In a conversation after her announcement, Gaines told RI Future that she hopes her background in pushing for reform at City Hall will help her serve as a more direct conduit between Ward 1 residents and elected officials than the neighborhood has had previously.
“A lot of the work I’ve done is in line with what local residents need,” she said. “A lot of local businesses haven’t necessarily felt supported by the city—I’ve seen local business after local business close after only living here for 6 years. Meanwhile, there are different corporations coming in—a lot of chains from out of state—and that’s a problem. If we’re looking at how folks in Fox Point and Wayland are taxed, versus the subsidies and corporation agreements that other businesses are getting, it’s really showing that right now, Providence as a city is investing, not in Providence, but outside of Providence, to make Providence somehow better—magically. I don’t think that’s the proper framework for how to build this city.”
The solution, Gaines says, is to bring more of the neighborhood’s different stakeholders together, instead of the Council’s current tactic of partisanship heightening the separation between the area’s divided interests. “With Ward 1, we’re in a particular situation to really channel development so that it’s great for local businesses, great for workers, for our residents, for our elderly and our youth… it’s really about finding out that we’re not against each other, we just need a city that is going to invest in us.”

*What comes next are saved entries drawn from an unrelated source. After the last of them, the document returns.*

First-principles data

amorphous Si54La46 oxynitride with 40% N by HSE06 hybrid DFT (remark: a learned potential made the glass) => calculated energy gap including band tails 4.106 eV
glassy ZnSnO3, v_{O} center, site-averaged by HSE06 hybrid DFT (remark: this method failed its lab check; a learned potential made the glass) => Hubbard correlation energy U_eff of the center with charge +1 -0.53 eV
a-Hf0.7La0.3O0.74N0.74 by r2SCAN+rVV10 (remark: a learned potential made the glass) => electronic dielectric constant εel 5.88, static dielectric constant (electronic + ionic) 26.9
non-crystalline nickel-hafnium (78 at.% Ni and 22 at.% Hf) by r2SCAN meta-GGA (remark: a learned potential made the glass; some cells are partly ordered) => mass density 11.2 g/cm³
glassy Hf-Lu-Y-O (cation ratio Hf:Lu:Y = 53:30:17) by r2SCAN meta-GGA (remark: a learned potential made the glass) => total dielectric constant (electronic + ionic) 18.043
glassy Hf-La-Si-Ti-O (cation ratio Hf:La:Si:Ti = 36:26:26:12) by r2SCAN+rVV10 (remark: a learned potential made the glass) => mass density 6.17 g/cm³
glassy Si-Ca-O (cation ratio Si:Ca = 66:34) by r2SCAN+rVV10 (remark: a learned potential made the glass; this method failed its lab check; its conductivities tend to be low) => Allen–Feldman thermal conductivity κAF at room temperature 0.817 W/(m·K), thermal diffusivity at room temperature 0.418 mm²/s
amorphous Si62Mg38 oxide by r2SCAN+rVV10 (remark: a learned potential made the glass) => mass density 2.573 g/cm³, modulus of elasticity in tension 84.370 GPa, average cation coordination 4.241, mean bond distance 1.786 angstrom, formation energy relative to the pure elements -2.973 eV/atom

VIrAl2 [Fm-3m] | DFT-PBEsol | electronic density of states near the Fermi level (within about 0.2 eV): 0.557 states/eV per atom | average band velocity magnitude at E_F: 4.313 10⁵ m/s | degree of spin polarisation around E_F: 63.63 % | modulus of rigidity (Hill average): 98.03 GPa | VRH Young's modulus: 250.2 GPa | elastic stiffness c11: 262.9 GPa
NaCrF6 [Fm-3m], (001) surface, 12.2 Å film | DFT (LDA) | electronic density of states near the Fermi level (within about 0.2 eV): 0.953 states/eV per atom | degree of spin polarisation around E_F: 100 % | largest local spin magnetic moment μ_spin: 0.974 Bohr magnetons
Sn4PSe3 [I4/mmm], (100) surface, 5.8 Å film | DFT (LDA) (remark: doubtful) | electronic density of states near the Fermi level (within about 0.2 eV): 0.433 states/eV per atom
(10-10)-oriented PdAu3Cu2In3 surface [P-62m], 19.8 Å thick film | BLYP (remark: doubtful) | electronic density of states near the Fermi level (within about 0.2 eV): 0.325 states/eV per atom
MgCo5Ga4 [P4/mmm] | DFT-PBEsol | electronic density of states near the Fermi level (within about 0.2 eV): 0.401 states/eV per atom
Rb2NbCl6 [Fm-3m], (111) surface, 23.0 Å film | DFT-r2SCAN | electronic density of states near the Fermi level (within about 0.2 eV): 1.221 states/eV per atom
(11-20)-oriented MgInVCl6 surface [P312], 9.5 Å thick film | DFT-PBEsol | electronic density of states near the Fermi level (within about 0.2 eV): 0.464 states/eV per atom | degree of spin polarisation around E_F: 100 %
Mg4Au3In [R-3m] | DFT-PBEsol | electronic density of states near the Fermi level (within about 0.2 eV): 0.279 states/eV per atom
(11-20)-oriented ZrNiCuAl surface [P-6m2], 4.1 Å thick film | DFT-r2SCAN | electronic density of states near the Fermi level (within about 0.2 eV): 0.703 states/eV per atom
NiTe (nickel monotelluride) [I4/m] | mBEEF | electronic density of states near the Fermi level (within about 0.2 eV): 0.623 states/eV per atom
(001)-oriented Ru3Rh2CoAl6 surface [Immm], 12.5 Å thick film | N12 | electronic density of states near the Fermi level (within about 0.2 eV): 0.477 states/eV per atom
Sr2RuCuO6 [I4/m] | DFT-PBEsol | electronic density of states near the Fermi level (within about 0.2 eV): 0.570 states/eV per atom | degree of spin polarisation around E_F: 67.09 % | modulus of rigidity (Hill average): 51.81 GPa | VRH Young's modulus: 137.8 GPa | elastic stiffness c11: 246.9 GPa | elastic stiffness c12: 84.00 GPa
| crystal | system | method | remark | result |
|---|---|---|---|---|
| amorphous InGaZnO4 with a low mass density of 4.75 g cm⁻³ | H atom (neighbours Ga at 1.53 Å (which has 3 O); nearest O at 2.75 and 2.85 Å) at an O vacancy holding one H (charge -1; as H on metal; the missing O was bonded to 1 In, 1 Ga and 1 Zn; nearest metals In at 2.0 Å, Zn at 2.0 Å, Ga at 2.0 Å, Ga at 3.0 Å and Zn at 3.7 Å) | HSE06 on r2SCAN geometries | such values missed their lab check, which had only other elements; a learned potential made the glass; it may ionize in a larger cell; metals trap two of the electrons, and in HSE06 such forms are almost never as stable as charge +1 | quadrupolar coupling C_Q(²H) 0.084 MHz; electric field gradient asymmetry parameter 0.06 |
| gas-phase reaction CH3NCHC(CH2)OH → CH2CCHNCH2 + H2O | - | r2SCAN-D4//PBE0-D3(BJ) | not checked against measurements | reaction enthalpy at 298 K 158.9 kJ/mol |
| formula | symmetry | theory | remark | result |
|---|---|---|---|---|
| Al1 Cl4 F4 Rb2 Sc1 | I4/mmm | LDA | - | directionally averaged hole effective mass (harmonic mean) 1.401 m_0; modulus of rigidity (Hill average) 32.64 GPa; modulus of elasticity (Hill average) 82.53 GPa; maximum zone-centre vibrational frequency of the computational cell 598.3 cm^-1; excess enthalpy over a mechanical mixture of P4/mmm RbScF2Cl2 and P4/mmm RbAlF2Cl2 -8.156 meV atom⁻¹; Voigt-Reuss-Hill Poisson ratio ν_VRH 0.264 |
| Bi4 Ga4 Ge4 S1 Se3 | P3m1 | r²SCAN+D3(BJ) | doubtful | directionally averaged hole effective mass (harmonic mean) 0.257 m_0 |
| AgCrP2S6 (silver chromium thiophosphate) | P2/c | rVV10 | not the ground state; doubtful | directionally averaged hole effective mass (harmonic mean) 1.969 m_0 |
| ZnGeO3 (zinc metagermanate) | Ibam | r²SCAN | doubtful | directionally averaged hole effective mass (harmonic mean) 1.535 m_0 |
{"compound": "Ti2VSi3", "space_group": "Amm2", "system": "at 8 GPa", "method": "r2SCAN+D3(BJ)-ATM", "mean density of states in a window of roughly ±0.2 eV centred on E_F [states/eV per atom]": 0.520}
{"compound": "Sc₃CdGa₂", "space_group": "P4/mmm", "method": "PBEsol", "remark": "without LO-TO splitting", "ω_max(Γ) [cm^-1]": 229}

Computed values

RbAgNpBr6 (space group P-31c) by r²SCAN+rVV10 => formation energy -1.45 eV atom⁻¹
Ni13Ga2 (space group P-1) by DFT (r2SCAN) => formation energy -0.11 eV atom⁻¹
Zn2Rh3Zr3 (space group P6_3/mcm, no. 193) by DFT (r2SCAN) => formation energy -0.67 eV atom⁻¹
CoSbS (space group Pbca, no. 61) by DFT (r2SCAN) => formation energy -0.32 eV atom⁻¹
CsAc2PtO5 (space group P4/mbm) by DFT (r2SCAN) => formation energy -2.47 eV atom⁻¹
VTl2LiCl5 (space group Cmc2_1, no. 36) by r²SCAN+U+rVV10 => formation energy -1.50 eV atom⁻¹
MgHf3Co8 (space group P3m1) by DFT (r2SCAN) => formation energy -0.21 eV atom⁻¹
Zn5Au2Rh (space group I4/mmm, no. 139) by DFT (r2SCAN) => formation energy -0.28 eV atom⁻¹
AuPd3Zr8 (space group P4/mmm, no. 123) by DFT (r2SCAN) => formation energy -0.48 eV atom⁻¹
CuBi2CaBa2F14 (space group C2/c, no. 15) by r²SCAN+U => formation energy -3.21 eV atom⁻¹
Au2Pd3Y2 (space group C2/m, no. 12) by DFT (r2SCAN) => formation energy -0.86 eV atom⁻¹
Al2PdIr2CrTi2 (space group P-4m2, no. 115) by DFT (r2SCAN) => formation energy -0.83 eV atom⁻¹
GaYO3 (space group R-3c, no. 167) by DFT (r2SCAN) => formation energy -2.94 eV atom⁻¹
graphite (C) (space group P63/mmc) by r²SCAN+rVV10 => formation energy 0.00 eV atom⁻¹ [experiment: C (diamond, Fd-3m): formation enthalpy = 1.88 kJ/mol (298 K)]
FrNaHgSe2 (space group Cmme) by r²SCAN+rVV10 => formation energy -0.98 eV atom⁻¹
Zn5IrRh2 (space group I4/mmm, no. 139) by DFT (r2SCAN) => formation energy -0.38 eV atom⁻¹
tetragonal CrB by DFT (r2SCAN) => formation energy -0.42 eV atom⁻¹ [experiment: CrB (Cmcm): formation enthalpy = -75.3 kJ/mol (298.15 K)]
C18H14F4I2N2S2 (space group P-1, no. 2) by r²SCAN+rVV10 => formation energy -0.21 eV atom⁻¹
Ba2CrTaO6 (space group Fm-3m) by r²SCAN+U => formation energy -3.18 eV atom⁻¹
La2Ir3PtAs4 (space group P-4m2) by DFT (r2SCAN) => formation energy -0.92 eV atom⁻¹
Am2O2At (space group C2/m, no. 12) by DFT (r2SCAN) => formation energy -2.68 eV atom⁻¹
Na8SnSi6O18 (space group R-3m) by DFT (r2SCAN) => formation energy -2.60 eV atom⁻¹
RbRuTeO6 (space group P312) by DFT (r2SCAN) => formation energy -1.28 eV atom⁻¹
Zn17MgY (space group R3m, no. 160) by DFT (r2SCAN) => formation energy -0.15 eV atom⁻¹
RhY2Si3 (space group P6_3/mmc, no. 194) by DFT (r2SCAN) => formation energy -1.00 eV atom⁻¹
NpScLi2O6 (space group R3, no. 146) by DFT (r2SCAN) => formation energy -2.84 eV atom⁻¹
Zr4P3S (space group R-3m, no. 166) by DFT (r2SCAN) => formation energy -1.55 eV atom⁻¹
InZn5Sc6 (space group Immm, no. 71) by DFT (r2SCAN) => formation energy -0.43 eV atom⁻¹
HfCrCuSe4 (space group Imma, no. 74) by DFT (r2SCAN) => formation energy -1.02 eV atom⁻¹
Sc6Zn23Si (space group Fm-3m) by DFT (r2SCAN) => formation energy -0.34 eV atom⁻¹
SrBaSb4 (space group Pm, no. 6) by r²SCAN+rVV10 => formation energy -0.86 eV atom⁻¹
LiH2At (space group Cmcm, no. 63) by r²SCAN+rVV10 => formation energy -0.56 eV atom⁻¹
| Crystal | System | Functional | Remark | Result |
|---|---|---|---|---|
| bimolecular gas-phase exchange RhF6 + Si2H6 → RhHF5 + SiH3SiH2F | - | PW6B95-D3(BJ)//ωB97X-D3(BJ) | not checked against measurements; a species has a lower, rearranged form | reaction enthalpy at 298 K -176.3 kJ/mol |
| reactant complex of the gas-phase ligand exchange Sn(N(CH3)2)4 + AlH3 → SnH(N(CH3)2)3 + AlH2(N(CH3)2) | singlet spin state | ωB97X-D3(BJ) | - | entropy at 298 K and 1 bar relative to the separated reactants -158.0 J/(mol K); Sn-Al distance (additional bond between the two reactants) 3.01 Å; Sn-Al Mayer bond order (additional bond between the two reactants) 0.15; total Hirshfeld charge on the first reactant's atoms 0.22 e |
| hydrogenated amorphous silicon, with 10% H (modelled as H12Si108) | reaction Si-Si + H2 → Si-H + H-Si of one molecule with one Si-Si bond, at one 2.36 Å bond picked as typical, with the attacked Si bonded to 4 Si, and the leaving Si to 4 Si at angles of 88°, 102° and 111° to the bond | r²SCAN+rVV10 | this method missed its lab check on reaction energies; a learned potential made the glass; other bonds change too; some cells of the glass have a lower form | reaction energy (from the free gas and the empty glass, negative if favourable) 0.97 eV |
| a (001) superlattice of rutile TiO2 and GeO2 | 7 and 1 cation planes in turn, stress-free, space group C2/m, the ideal rutile cell's axes a ≤ b | PBEsol on r²SCAN+rVV10 geometries | this method missed its lab check | optical permittivity along a 6.91; optical permittivity along b 6.91; optical permittivity along c 8.20 |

She argued that this focus will bridge and build upon the distinct spheres of her life—from social justice to poetry—as many concerns around identity and one’s ability to pursue creative arts is often deeply intertwined with their ability to thrive and survive economically. “For me, the reason why I’m running in Providence is that this is where I started my poetry, this is where my art first developed, this is where I came out as transgender, this is where I came into my own understanding of who I am,” Gaines said. “A lot of my life is here, a lot of my home is here, and I want to make sure that the ability that I’ve had to think about and build my art is also what other folks feel, that this is a city where people feel like they can be creative and really live off their creativity.”